The question of security in Haiti was the subject of an article in the 4th Observatory Newsletter published by Groupe URD: “Security in Haiti : an impossible dialogue?”. The idea was to lay the foundations for a more in-depth analysis of international organisations’ security measures and their impact on operations.

As part of the activities of Groupe URD’s Observatory in Haiti, a study is currently being carried out on “Security and humanitarian aid in Haiti”. This subject has been chosen due to the extremely strict security rules applied by the main international organisations (United Nations agencies, humanitarian NGOs [1] and donors), which were made even more restrictive following the earthquake.
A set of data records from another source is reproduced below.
La4Al3Zn8In2Ga3 [Cm] by ML-r2SCAN => bulk modulus K 74 GPa
cubic barium oxide (100)/4H silicon carbide (11-20) interface by ML-r²SCAN+rVV10 with HSE06 band edges => VBM of BaO relative to SiC -2.1 eV
1L palladium diselenide contacted by ruthenium aluminide (110) by ML-r²SCAN+rVV10 with HSE06 band edges (remark: this method failed a lab check) => electron barrier height 1.0 eV
CaSmCrZnO6 [P2_1] by ML-r²SCAN+rVV10 (remark: 4f levels left out) => predicted band-gap energy 0.3 eV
Estimates, from a fitted model

For each compound: ML-estimated band gap E_g [electronvolts]; ML-estimated enthalpy of formation from the elements [eV atom⁻¹]; ML-estimated bulk modulus B [gigapascals]; ML-estimated high-frequency dielectric constant; ML-estimated volume per atom [Å³]
ErNi0.96Bi0.2Sb0.8 (F-43m) | 0.11 -0.9 97 16.5 20.8
Cs2AgICl2 | 3.74 -1.6 15.7 3.08 37.3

Few NGOs, for example, questioned the use of military protection (US army, MINUSTAH, PNH) to oversee their food distributions immediately after the earthquake. The debate about the militarization of aid was taken up by a few intellectuals (N. Chomsky, M. Chossudosky), but very little by humanitarian organizations: “The militarisation of humanitarian aid operations will weaken the organizational capacity of the Haitians to rebuild and restore the destroyed institutions of the civil government” [2]. In addition, certain poorer neighbourhoods have been partly abandoned due to the real or perceived security risks. The study will attempt to shed light on the reasons for these security measures and on the possible contradictions with certain humanitarian principles such as impartiality, neutrality and direct access to communities.

[1] It should be noted that the security measures put in place by humanitarian NGOs are much more restrictive than those of development NGOs. The study will therefore essentially concern humanitarian NGOs.

[2] Michel Chossudovsky, January 2010.